Third, we can sign up for, and use, del.ico.us to categorize a whole mess of links under catosphere.
Fourth, along the same lines, we can categorize all Cato or Cato-related links on our blogs under "Catosphere", using Technorati tags; for example:
The following code generates the above link:
<a href="http://technorati.com/tag/catosphere" rel="tag">Catosphere</a>
The rel="tag" part indicates that this link is a tag, and the href="http://technorati.com/tag/catosphere" part indicates that we're using the Technorati tag namespace with the tag name "catosphere".
Here's a few more random, non-tagged links (I'd do more, but I don't want to trip Google's spam detection):
[ Catosphere Catosphere Catosphere Catosphere ]

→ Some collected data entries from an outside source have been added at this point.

Relaxed structures: SnS2

In a sheet of SnS2, a fraction x of the S atoms was replaced by Se. Every composition used one cell of 12 atoms with 8 of these sites, and the atoms and the in-plane lattice relaxed.

A sheet of Sn4Se3S5, relaxed in r2SCAN (VASP):
12
Lattice="7.4605 0.0034 0 -3.7273 6.4627 0 0 0 16.01" pbc="T T F"
Se 1.864 1.079 6.375
S 3.729 4.313 6.546
S 5.599 1.077 6.554
S 0.006 4.309 6.554
Sn 3.731 0.001 7.992
Sn 1.876 3.238 7.991
Sn 5.587 3.24 7.995
Sn 3.734 6.455 7.991
S 3.725 2.156 9.429
S -1.866 5.392 9.429
Se 0.006 2.152 9.598
Se 1.869 5.387 9.606

A sheet of Sn4Se3S5, relaxed in PBEsol (Quantum ESPRESSO):
12
Lattice="7.4011 0.0032 0 -3.6978 6.4111 0 0 0 16.01" pbc="T T F"
Se 1.85 1.07 6.364
S 5.553 1.068 6.541
S 0.006 4.275 6.541
S 3.699 4.279 6.532
Sn 3.701 0.001 7.994
Sn 1.86 3.212 7.99
Sn 5.543 3.214 7.995
Sn 3.704 6.404 7.99
S 3.694 2.14 9.443
S -1.852 5.349 9.443
Se 0.007 2.134 9.61
Se 1.856 5.343 9.618

A sheet of Sn4Se3S5, relaxed in LDA (GPAW):
12
Lattice="7.3346 0.0033 0 -3.6645 6.3536 0 0 0 16.01" pbc="T T F"
Se 1.833 1.061 6.375
S 5.503 1.058 6.549
S 0.006 4.237 6.549
S 3.666 4.24 6.541
Sn 3.668 0.002 7.995
Sn 1.844 3.183 7.99
Sn 5.494 3.185 7.995
Sn 3.67 6.347 7.99
S 3.661 2.121 9.435
S -1.836 5.301 9.435
Se 0.007 2.115 9.599
Se 1.839 5.295 9.606

A sheet of SnSeS, relaxed in r2SCAN (VASP):
12
Lattice="7.4992 -0.0069 0 -3.7556 6.5048 0 0 0 16.0301" pbc="T T F"
Se 1.878 1.084 6.408
Se 0 4.336 6.408
S 5.617 1.075 6.586
S 3.739 4.327 6.586
Sn 0 0 8.015
Sn 3.75 -0.003 8.015
Sn 1.872 3.249 8.015
Sn -1.878 3.252 8.015
S 0.004 2.171 9.445
S -1.873 5.423 9.445
Se 3.744 2.161 9.622
Se 1.866 5.414 9.622

A sheet of SnSeS, relaxed in rSCAN (VASP):
12
Lattice="7.499 -0.0069 0 -3.7555 6.5046 0 0 0 16.0301" pbc="T T F"
Se 1.877 1.084 6.409
Se 0 4.336 6.409
S 5.617 1.075 6.589
S 3.739 4.327 6.589
Sn 0 0 8.015
Sn 3.75 -0.003 8.015
Sn 1.872 3.249 8.015
Sn -1.878 3.252 8.015
S 0.005 2.171 9.441
S -1.873 5.423 9.441
Se 3.744 2.162 9.621
Se 1.866 5.414 9.621

A sheet of Sn2Se3S, relaxed in r2SCAN (VASP):
12
Lattice="7.5875 0 0 -3.7937 6.5709 0 0 0 16.0703" pbc="T T F"
Se 5.691 1.102 6.445
Se -0.006 4.377 6.445
Se 3.799 4.377 6.445
S 1.897 1.095 6.622
Sn 0 0 8.035
Sn 3.794 0 8.035
Sn -1.897 3.285 8.035
Sn 1.897 3.285 8.035
S 1.897 5.476 9.448
Se -0.006 2.194 9.626
Se 3.799 2.194 9.626
Se -1.897 5.469 9.626

A sheet of Sn2Se3S, relaxed in PBEsol (Quantum ESPRESSO):
12
Lattice="7.5197 0 0 -3.7599 6.5123 0 0 0 16.0703" pbc="T T F"
Se 5.64 1.092 6.431
Se -0.006 4.338 6.431
Se 3.766 4.338 6.431
S 1.88 1.085 6.608
Sn 0 0 8.035
Sn 3.76 0 8.035
Sn -1.88 3.256 8.035
Sn 1.88 3.256 8.035
S 1.88 5.427 9.463
Se -0.006 2.174 9.639
Se 3.766 2.174 9.639
Se -1.88 5.42 9.639

A sheet of SnSe2, relaxed in rSCAN (VASP):
12
Lattice="7.6738 0 0 -3.8369 6.6457 0 0 0 16.1105" pbc="T T F"
Se 1.918 1.108 6.482
Se 5.755 1.108 6.482
Se 0 4.43 6.482
Se 3.837 4.43 6.482
Sn 0 0 8.055
Sn 3.837 0 8.055
Sn -1.918 3.323 8.055
Sn 1.918 3.323 8.055
Se 0 2.215 9.628
Se 3.837 2.215 9.628
Se -1.918 5.538 9.628
Se 1.918 5.538 9.628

Lastly, we should point out that the proprietor of Catosphere.com is guilty of employing a link farmer, i.e. "search engine optimization" service, as this screen cap demonstrates. Normal web pages simply do not generate links like that. Well, Google hates automated link farming with a passion --- they view it as a form of spam, which it is --- so if anybody at Google is out there reading...

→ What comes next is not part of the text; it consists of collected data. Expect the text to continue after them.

Pt 1.388 10.416 8.266
Pt 4.163 10.416 8.266
Pt 6.939 10.416 8.266
Pt 11.125 0.002 10.496
Pt 1.377 2.437 10.504
Pt 4.128 2.426 10.506
Pt 6.907 2.388 10.478
Pt 9.679 2.443 10.493
Pt -1.398 2.463 10.496
Pt -2.794 4.838 10.533
Pt 5.485 4.826 10.515
Pt 8.302 4.825 10.51
Pt 2.754 4.87 10.547
Pt -1.373 7.197 10.536
Pt 6.921 7.232 10.504
Pt -2.808 9.639 10.496
Pt -0.004 9.607 10.519
Pt 2.746 9.623 10.548
Pt 8.309 9.61 10.545
Pt -1.451 12.006 10.523
Pt 2.728 0.037 10.56
Pt 0.043 4.821 10.603
Pt -4.121 7.222 10.587
Pt 4.098 7.277 10.569
Pt 5.542 9.605 10.551
Pt 1.42 12 10.556
Pt 6.953 11.969 10.612
Pt 1.351 7.226 10.651
Pt -0.099 1.654 12.724
Pt 11.017 1.687 12.696
Pt -1.472 8.91 12.732
Pt 2.693 1.644 12.843
Pt 8.218 1.648 12.781
Pt 5.492 1.663 12.769
Pt 6.844 4.035 12.757
Pt 5.487 6.447 12.763
Pt 8.21 6.403 12.776
Pt -4.27 8.778 12.822
Pt -0.092 11.302 12.763
Pt -1.481 4.026 12.851
Pt 9.56 3.993 12.891
Pt 1.28 4.093 12.947
Pt 4.128 4.084 12.858
Pt -2.915 6.464 12.947
Pt 6.819 8.793 12.942
Pt 4.071 8.878 12.905
Pt -2.802 11.295 12.903
Pt 2.669 11.341 12.911
Pt 5.543 11.314 12.888
Pt -0.064 6.519 12.994
Pt 2.719 6.528 13.004
Pt 1.255 8.894 12.987
Pt -5.631 11.268 13.045
C 2.89 3.935 14.422
C -2.049 5.108 14.431
C -4.728 9.87 14.432
C 3.566 10.089 14.438
C 4.296 11.276 14.444
C 2.204 2.726 14.455
C -1.381 6.332 14.509
C -3.88 10.968 14.546
C 9.607 4.032 14.953
C 2.99 6.366 15.045
C 6.928 8.824 15.005
C 1.276 9.267 15.022
H 11.539 1.219 15.23
H 8.849 4.763 15.228
H 0.619 10.128 15.172
H -0.544 2.597 15.283
H 9.311 3.049 15.327
H 3.924 6.881 15.275
H 6.199 9.574 15.307
H 6.612 7.851 15.377
H -1.164 8.237 15.45
H 7.239 2.092 15.463
C 10.973 4.465 15.481
C 3.004 4.921 15.534
H 2.162 6.912 15.49
H 0.849 8.404 15.526
C 8.326 9.203 15.496
C 2.678 9.589 15.533
C 11.308 0.215 15.601
H 1.341 1.12 15.551
H 5.807 5.798 15.555
H 3.803 0.597 15.693
H 6.123 0.744 15.678
C 1.523 2.186 15.686
C -1.453 7.221 15.721
H 5.535 2.404 15.807
H 6.801 4.367 15.776
H 8.871 8.3 15.8
H -1.56 10.613 15.803
C -3.49 11.597 15.848
H 11.522 3.6 15.864
C 0.199 2.854 16.042
H -2.501 7.28 16.039
H 3.145 8.702 15.97
H 10.32 0.273 16.072
C 6.379 1.742 16.061
H 0.272 3.943 16.06
H 3.93 4.707 16.086
H 2.184 4.75 16.241
H 6.41 11.784 16.163
H 10.843 5.155 16.327
C 6.481 5.289 16.267
H 2.621 10.339 16.334
H 7.367 5.936 16.379
H -5.624 9.852 16.383
H 2.24 2.301 16.51
H 0.436 6.528 16.547
C -2.392 10.747 16.498
H -4.355 11.639 16.519
C 5.419 11.802 16.624
H -2.77 9.758 16.765
C -0.594 6.693 16.871
H -0.15 2.507 17.018
H 5.206 10.803 17.012
H -0.976 5.741 17.244
H 8.66 1.127 17.316
H -2.016 11.237 17.399
H 12.378 0.479 17.465
N 6.65 1.741 17.486
N 5.854 5.02 17.539
H 0.562 11.828 17.54
H 4.645 6.762 17.639
H -0.582 7.405 17.699
C 7.728 0.847 17.832
C 5.441 6.241 18.198
H 6.279 6.948 18.299
Hf 5.624 3.2 18.45
H 1.772 3.604 18.421
H 2.251 1.176 18.452
N 3.663 2.719 18.797
H 3.063 4.737 18.832
H 3.889 0.633 18.855
H 7.914 0.868 18.907
C 2.667 3.74 19.049
C 3.139 1.398 19.066
H 5.062 6.037 19.205
H 8.134 4.211 19.413
H 2.831 1.289 20.118
H 2.328 3.731 20.097
N 6.423 3.368 20.305
C 7.741 3.966 20.406
H 8.459 3.288 20.89
H 7.724 4.899 20.99
H 4.879 2.609 21.494
C 5.871 3.051 21.601
H 6.505 2.339 22.15
H 5.776 3.947 22.233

(As far as this post goes, I plead innocent of link farming, as I am creating a collection of links that add informative value to the Internet's link graph, as opposed to just promoting an individual entity.)
Expect to see a relatively large number of Cato-related posts in the next month.
Moral of Today's Story: unless you've got mountains of money to burn on lawyers, playing the whuffie economy will serve you better than cracking the whip of IP law.